Spivak’s polemical account of representation appears in a monograph bearing the subtitle Toward a History of the Vanishing Present. In “Venus in Two Acts,” Saidiya Hartman likewise writes against the grain of representational politics, however she takes as her starting point not a “vanishing present,” but a long-since vanished past. Where Spivak’s project pivots on the prospect of being able to hear that which might be said differently, Hartman’s is predicated on the impossible task of “listening for the unsaid” (3). To my mind, this distinction is critical, insofar as Hartman finds a “productive tension” in the dialectical mismatch of impossibility and necessity, while this same juncture proves stultifying for Spivak. The proxy and the portrait, for Spivak, undoubtedly traffic in those same impossibilities and necessities, but exclusively at the expense of those whom they purport to represent. Spivak’s deconstructive exercise, therefore, reveals the faulty foundations upon which these representations are able to manifest and take on meaning, but then promptly leaves the reader, the critic, the activist, left to wonder about what more might be done. “If it is no longer sufficient to expose the scandal,” writes Hartman of this all-too-common paralysis of critique, “then how might it be possible to generate a different set of descriptors from this archive?” (7)

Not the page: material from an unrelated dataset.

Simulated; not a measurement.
{"formula": "Fe4RuIr3", "space_group": "I4/mmm", "property": "altermagnetism and spin splitting", "method": {"name": "r²SCAN", "program": "dft", "known_error": "Its classing of a given order agreed with a second analysis for all 137 antiferromagnets in our tests, so it is as sure as the calculated order and structure."}, "notes": ["These values belong to the calculated collinear order, which may well not be the real one, and another order would have others.", "The values leave out spin–orbit coupling.", "The remaining notes are on the crystal's structure and ground state.", "r²SCAN puts the magnetic metals Cr, Fe and Co too low in energy beside many of their compounds, so one that has been made can seem unstable, most of all where that element is among its competing phases.", "r²SCAN can give a metal moments that are too large, or that the real one lacks, and can choose the wrong order."], "caution": "The crystal's structure or ground state is in some doubt; see the notes after the results.", "structure": {"cell": {"a": 4.215, "c": 11.933}, "sites": [["Fe", "8g", 0, 0.5, 0.1236], ["Ru", "2a", 0, 0, 0], ["Ir", "2b", 0, 0, 0.5], ["Ir", "4e", 0, 0, 0.25]], "relaxed_in": "r²SCAN", "starting_structure": "a calculated one from the Alexandria database"}, "values": {"is_altermagnet": false, "largest_spin_moment_within_a_sphere_μB": 3.31, "best_other_order_less_best_altermagnet_meV_per_magnetic_atom": -118}, "ground_state": {"method": "r²SCAN", "program": "dft", "energy_above_hull_meV_per_atom": 7, "magnetic_order": "antiferromagnetic"}, "notes_on_the_results": {"notes": ["In the calculated order, spins are opposed in all of the Fe–Fe pairs at 2.95 Å and in all at 2.98 Å. The real crystal's pattern can be another.", "It isn't an altermagnet, since a translation takes one spin's atoms to the other's, which makes the two spins' bands the same at every k-point. Of the orders that were searched, the best altermagnet lies 118 meV per Fe higher. That compares the best order of each sort on the structure and k-points of the search's rougher runs, and so leaves out what each gains by relaxing.", "The remaining notes are on the crystal's structure and ground state.", "The crystal's relaxation moved far from the starting structure."]}}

Importantly, Hartman’s suggestion is to fabulate, to narrativize, and to conjure something altogether new from the archive, not to impose something on, or produce something for, or apply something to the archive. Each of these latter approaches run the risk of reproducing the savior mentality Spivak critiques by imposing a system of commensurability onto archive's contents—forcing it to “speak” a language that “we” already understand. Hartman’s project is exemplary inasmuch as it rejects this premise outright, seeking instead to inhabit the immanent gaps, silences, and omissions of an archive, rather than erase them or paper over them. Whereas Spivak’s critique of representation amounts to an unveiling of its futility, Hartman understands the power of cultivating new representations in spite of this fact. “The necessity of trying to represent what we cannot, rather than leading to pessimism or despair”—sentiments which emanate from the pages of Spivak—“must be embraced as the impossibility that conditions our knowledge of the past and animates our desire for a liberated future” (13). Spivak’s critical deconstruction, therefore, begins and ends by underscoring what representations cannot do—proxies and portraits are only ever approximations or degradations of something more real, something more originary. Hartman’s critical fabulation, on the other hand, acknowledges this insight to be not only banal but a foreclosure of futurity, while she nevertheless remains invested in what representations can do, if and when we embrace the generative tools of prognostication and projection.

Gayatri Chakravorty Spivak, “Can the Subaltern Speak?” As reprinted in The Post-Colonial Studies Reader, Bill Ashcroft et al, eds. New York: Routledge, 1995, 28-37. 
Saidiya Hartman, “Venus in Two Acts,” small axe 26 (June 2008): 1-14.